NZ Listener top 100 pick, 2012.

This striking first collection (in English) mixes powerful lyrics, Serbian proverbs and literary experiments, and moves from the Balkan wars to New Zealand.

Birds of Clay flies from the northern to the southern hemisphere, bringing with it a suitcase full of edgy Balkan politics and surrealism. Aleksandra Lane is no fly-by-night writer in exile, though: while vividly remembering where they’ve come from, her words are busy putting down roots and tasting the soil on this side of the planet.  They occupy the bittersweet zone between crossfire and desire, and have their sights trained on the moments when passion and compassion fall short of their target. Poignant and fierce, these are poems that surprise at every turn. – CHRIS PRICE

Birds of Clay is Aleksandra Lane’s first book in English, after two published in Serbian. Aleks moved to New Zealand in 1996, and completed her MA in Creative Writing at Victoria University’s Institute of Modern Letters in 2010, receiving the Biggs Poetry Prize. Her poems have been published in Jacket2, Sport, Turbine, Takahe, Snorkel, Side Stream and Swamp. She lives in Wellington and is studying for a PhD in English at Massey University.

**Task brief:**
Use the text about Birds of Clay to answer these questions.
(a) Which three things does the collection mix, according to the sentence that begins "This striking first collection"?
(b) In what year did Aleksandra Lane move to New Zealand?
(c) Which prize did she receive?

**Information provided:**
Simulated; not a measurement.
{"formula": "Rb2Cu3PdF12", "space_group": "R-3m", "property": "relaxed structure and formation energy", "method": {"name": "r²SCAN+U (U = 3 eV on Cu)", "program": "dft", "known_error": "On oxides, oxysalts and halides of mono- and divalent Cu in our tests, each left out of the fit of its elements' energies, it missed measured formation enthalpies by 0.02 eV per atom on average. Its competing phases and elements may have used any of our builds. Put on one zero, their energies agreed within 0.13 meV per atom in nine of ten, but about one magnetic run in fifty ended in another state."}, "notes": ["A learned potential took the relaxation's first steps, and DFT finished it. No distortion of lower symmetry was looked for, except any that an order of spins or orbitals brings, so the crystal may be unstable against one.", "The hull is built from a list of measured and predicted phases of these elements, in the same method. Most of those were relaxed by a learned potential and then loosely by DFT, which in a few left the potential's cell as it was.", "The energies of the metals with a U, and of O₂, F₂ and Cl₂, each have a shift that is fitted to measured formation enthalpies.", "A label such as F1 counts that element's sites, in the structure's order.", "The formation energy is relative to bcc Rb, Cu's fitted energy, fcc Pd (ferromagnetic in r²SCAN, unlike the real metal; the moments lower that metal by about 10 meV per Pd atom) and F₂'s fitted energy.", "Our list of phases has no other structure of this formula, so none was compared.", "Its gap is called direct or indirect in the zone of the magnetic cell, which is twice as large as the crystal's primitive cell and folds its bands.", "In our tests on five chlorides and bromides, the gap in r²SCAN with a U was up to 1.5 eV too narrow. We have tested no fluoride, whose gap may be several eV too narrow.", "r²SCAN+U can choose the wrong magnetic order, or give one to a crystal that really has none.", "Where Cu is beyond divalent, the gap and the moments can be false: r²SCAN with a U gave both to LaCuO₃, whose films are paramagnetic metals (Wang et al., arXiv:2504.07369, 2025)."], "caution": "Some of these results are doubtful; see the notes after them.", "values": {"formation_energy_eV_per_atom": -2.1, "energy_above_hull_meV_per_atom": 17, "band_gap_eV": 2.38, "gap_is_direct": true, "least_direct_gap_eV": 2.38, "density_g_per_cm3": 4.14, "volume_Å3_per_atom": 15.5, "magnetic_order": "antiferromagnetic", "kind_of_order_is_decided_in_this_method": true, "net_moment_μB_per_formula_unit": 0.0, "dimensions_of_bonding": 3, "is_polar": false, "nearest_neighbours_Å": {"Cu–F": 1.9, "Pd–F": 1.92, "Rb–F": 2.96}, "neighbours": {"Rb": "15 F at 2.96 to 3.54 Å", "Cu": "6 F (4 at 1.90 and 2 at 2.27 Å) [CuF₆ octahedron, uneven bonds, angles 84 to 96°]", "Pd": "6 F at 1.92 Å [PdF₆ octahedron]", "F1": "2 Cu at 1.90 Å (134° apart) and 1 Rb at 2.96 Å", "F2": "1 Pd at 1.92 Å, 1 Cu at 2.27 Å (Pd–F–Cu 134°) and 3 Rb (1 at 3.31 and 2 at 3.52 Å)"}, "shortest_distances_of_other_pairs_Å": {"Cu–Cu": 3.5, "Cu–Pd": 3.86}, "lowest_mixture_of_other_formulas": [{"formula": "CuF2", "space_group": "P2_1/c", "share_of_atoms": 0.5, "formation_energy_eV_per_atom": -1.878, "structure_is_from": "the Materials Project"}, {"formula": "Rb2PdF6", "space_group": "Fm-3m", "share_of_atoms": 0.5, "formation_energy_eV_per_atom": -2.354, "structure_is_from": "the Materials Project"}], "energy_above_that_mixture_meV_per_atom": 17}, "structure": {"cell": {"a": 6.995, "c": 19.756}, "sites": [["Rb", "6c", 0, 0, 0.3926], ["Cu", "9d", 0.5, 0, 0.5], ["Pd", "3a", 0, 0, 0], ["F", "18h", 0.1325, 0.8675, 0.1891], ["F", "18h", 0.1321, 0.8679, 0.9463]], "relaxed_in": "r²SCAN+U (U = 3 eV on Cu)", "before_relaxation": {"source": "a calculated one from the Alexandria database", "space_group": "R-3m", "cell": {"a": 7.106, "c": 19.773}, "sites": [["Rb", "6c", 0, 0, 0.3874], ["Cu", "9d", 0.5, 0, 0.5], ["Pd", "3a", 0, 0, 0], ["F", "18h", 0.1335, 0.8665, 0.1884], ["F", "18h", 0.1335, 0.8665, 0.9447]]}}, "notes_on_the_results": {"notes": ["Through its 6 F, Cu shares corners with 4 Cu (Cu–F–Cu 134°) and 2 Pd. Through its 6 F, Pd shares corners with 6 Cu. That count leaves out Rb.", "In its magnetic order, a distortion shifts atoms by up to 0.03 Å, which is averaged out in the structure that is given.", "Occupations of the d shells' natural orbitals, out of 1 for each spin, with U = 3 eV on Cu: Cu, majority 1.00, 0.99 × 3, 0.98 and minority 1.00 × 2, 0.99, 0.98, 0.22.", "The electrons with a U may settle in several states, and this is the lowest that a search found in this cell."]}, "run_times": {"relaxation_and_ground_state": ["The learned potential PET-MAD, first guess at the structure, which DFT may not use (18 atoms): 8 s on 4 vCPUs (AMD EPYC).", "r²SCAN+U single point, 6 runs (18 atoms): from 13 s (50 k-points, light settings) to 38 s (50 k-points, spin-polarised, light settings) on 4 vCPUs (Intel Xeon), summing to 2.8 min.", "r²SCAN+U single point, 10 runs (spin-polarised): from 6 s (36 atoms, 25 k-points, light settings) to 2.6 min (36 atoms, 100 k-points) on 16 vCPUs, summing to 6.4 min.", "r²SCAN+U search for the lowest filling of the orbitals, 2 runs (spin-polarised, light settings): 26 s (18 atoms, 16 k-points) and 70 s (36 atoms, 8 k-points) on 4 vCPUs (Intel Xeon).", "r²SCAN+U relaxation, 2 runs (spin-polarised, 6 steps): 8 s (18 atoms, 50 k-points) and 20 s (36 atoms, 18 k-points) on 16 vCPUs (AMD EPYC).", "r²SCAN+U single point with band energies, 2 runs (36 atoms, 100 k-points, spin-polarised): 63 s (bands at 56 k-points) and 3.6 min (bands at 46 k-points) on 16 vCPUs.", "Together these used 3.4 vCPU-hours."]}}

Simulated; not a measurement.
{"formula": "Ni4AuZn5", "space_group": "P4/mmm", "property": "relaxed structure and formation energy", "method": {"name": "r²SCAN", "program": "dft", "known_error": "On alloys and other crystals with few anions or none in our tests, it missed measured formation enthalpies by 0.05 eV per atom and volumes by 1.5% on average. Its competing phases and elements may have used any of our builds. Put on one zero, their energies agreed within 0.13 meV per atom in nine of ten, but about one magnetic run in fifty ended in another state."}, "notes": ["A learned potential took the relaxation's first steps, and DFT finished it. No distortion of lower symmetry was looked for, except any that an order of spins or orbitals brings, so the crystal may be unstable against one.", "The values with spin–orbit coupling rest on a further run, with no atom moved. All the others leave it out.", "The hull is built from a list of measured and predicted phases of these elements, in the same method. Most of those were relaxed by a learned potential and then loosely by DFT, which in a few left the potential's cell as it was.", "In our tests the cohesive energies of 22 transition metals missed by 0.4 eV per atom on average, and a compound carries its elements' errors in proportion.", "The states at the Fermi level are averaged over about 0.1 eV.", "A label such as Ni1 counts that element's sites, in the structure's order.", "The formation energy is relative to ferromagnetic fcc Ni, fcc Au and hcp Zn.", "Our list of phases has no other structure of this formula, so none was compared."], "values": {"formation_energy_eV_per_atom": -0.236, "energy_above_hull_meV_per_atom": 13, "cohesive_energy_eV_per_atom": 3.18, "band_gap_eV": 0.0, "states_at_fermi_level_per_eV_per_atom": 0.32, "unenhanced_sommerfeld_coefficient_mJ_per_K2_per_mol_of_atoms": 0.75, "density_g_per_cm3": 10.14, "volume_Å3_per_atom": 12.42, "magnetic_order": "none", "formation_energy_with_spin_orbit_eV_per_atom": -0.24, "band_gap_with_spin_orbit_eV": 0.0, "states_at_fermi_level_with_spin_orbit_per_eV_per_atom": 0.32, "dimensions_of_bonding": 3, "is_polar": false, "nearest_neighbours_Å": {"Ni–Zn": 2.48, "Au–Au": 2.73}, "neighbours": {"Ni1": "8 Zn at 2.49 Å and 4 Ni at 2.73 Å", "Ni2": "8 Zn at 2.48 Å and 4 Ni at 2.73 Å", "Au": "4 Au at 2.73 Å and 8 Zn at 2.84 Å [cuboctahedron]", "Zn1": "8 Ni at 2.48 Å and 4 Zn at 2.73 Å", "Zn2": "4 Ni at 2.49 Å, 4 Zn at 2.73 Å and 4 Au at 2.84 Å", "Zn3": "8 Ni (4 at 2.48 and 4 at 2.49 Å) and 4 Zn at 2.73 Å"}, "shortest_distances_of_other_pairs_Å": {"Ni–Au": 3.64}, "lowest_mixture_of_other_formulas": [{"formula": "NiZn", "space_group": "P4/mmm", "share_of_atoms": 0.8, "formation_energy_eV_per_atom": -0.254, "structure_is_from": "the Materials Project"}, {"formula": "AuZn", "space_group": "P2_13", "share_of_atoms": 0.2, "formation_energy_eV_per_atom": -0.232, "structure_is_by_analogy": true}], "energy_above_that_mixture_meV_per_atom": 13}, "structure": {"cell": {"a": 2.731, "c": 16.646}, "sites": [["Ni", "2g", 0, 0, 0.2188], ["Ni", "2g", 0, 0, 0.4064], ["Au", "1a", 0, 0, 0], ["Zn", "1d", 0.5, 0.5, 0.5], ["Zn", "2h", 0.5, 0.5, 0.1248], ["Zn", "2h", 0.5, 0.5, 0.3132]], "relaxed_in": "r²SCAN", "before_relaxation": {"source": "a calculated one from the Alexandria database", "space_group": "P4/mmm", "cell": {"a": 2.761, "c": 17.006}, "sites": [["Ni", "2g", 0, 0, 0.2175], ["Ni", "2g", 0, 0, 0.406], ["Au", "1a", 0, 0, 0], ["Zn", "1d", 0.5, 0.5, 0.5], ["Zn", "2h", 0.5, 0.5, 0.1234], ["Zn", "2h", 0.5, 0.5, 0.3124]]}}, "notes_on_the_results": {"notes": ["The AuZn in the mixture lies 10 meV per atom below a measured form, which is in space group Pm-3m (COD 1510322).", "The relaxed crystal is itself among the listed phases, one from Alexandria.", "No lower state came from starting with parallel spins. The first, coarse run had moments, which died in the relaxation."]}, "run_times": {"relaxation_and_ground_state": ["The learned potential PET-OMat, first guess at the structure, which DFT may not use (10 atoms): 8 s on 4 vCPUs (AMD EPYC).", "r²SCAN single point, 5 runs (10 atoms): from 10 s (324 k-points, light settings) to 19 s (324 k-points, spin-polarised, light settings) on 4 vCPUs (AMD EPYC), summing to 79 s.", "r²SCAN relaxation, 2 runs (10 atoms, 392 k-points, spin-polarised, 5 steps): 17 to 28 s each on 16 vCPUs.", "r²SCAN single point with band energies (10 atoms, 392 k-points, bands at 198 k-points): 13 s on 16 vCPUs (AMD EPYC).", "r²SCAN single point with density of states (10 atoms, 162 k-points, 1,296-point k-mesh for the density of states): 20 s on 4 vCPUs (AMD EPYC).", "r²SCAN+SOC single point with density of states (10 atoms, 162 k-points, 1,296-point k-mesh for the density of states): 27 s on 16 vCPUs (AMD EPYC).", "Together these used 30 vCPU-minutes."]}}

**Response:**
(a) It mixes powerful lyrics, Serbian proverbs and literary experiments.
(b) She moved to New Zealand in 1996.
(c) She received the Biggs Poetry Prize.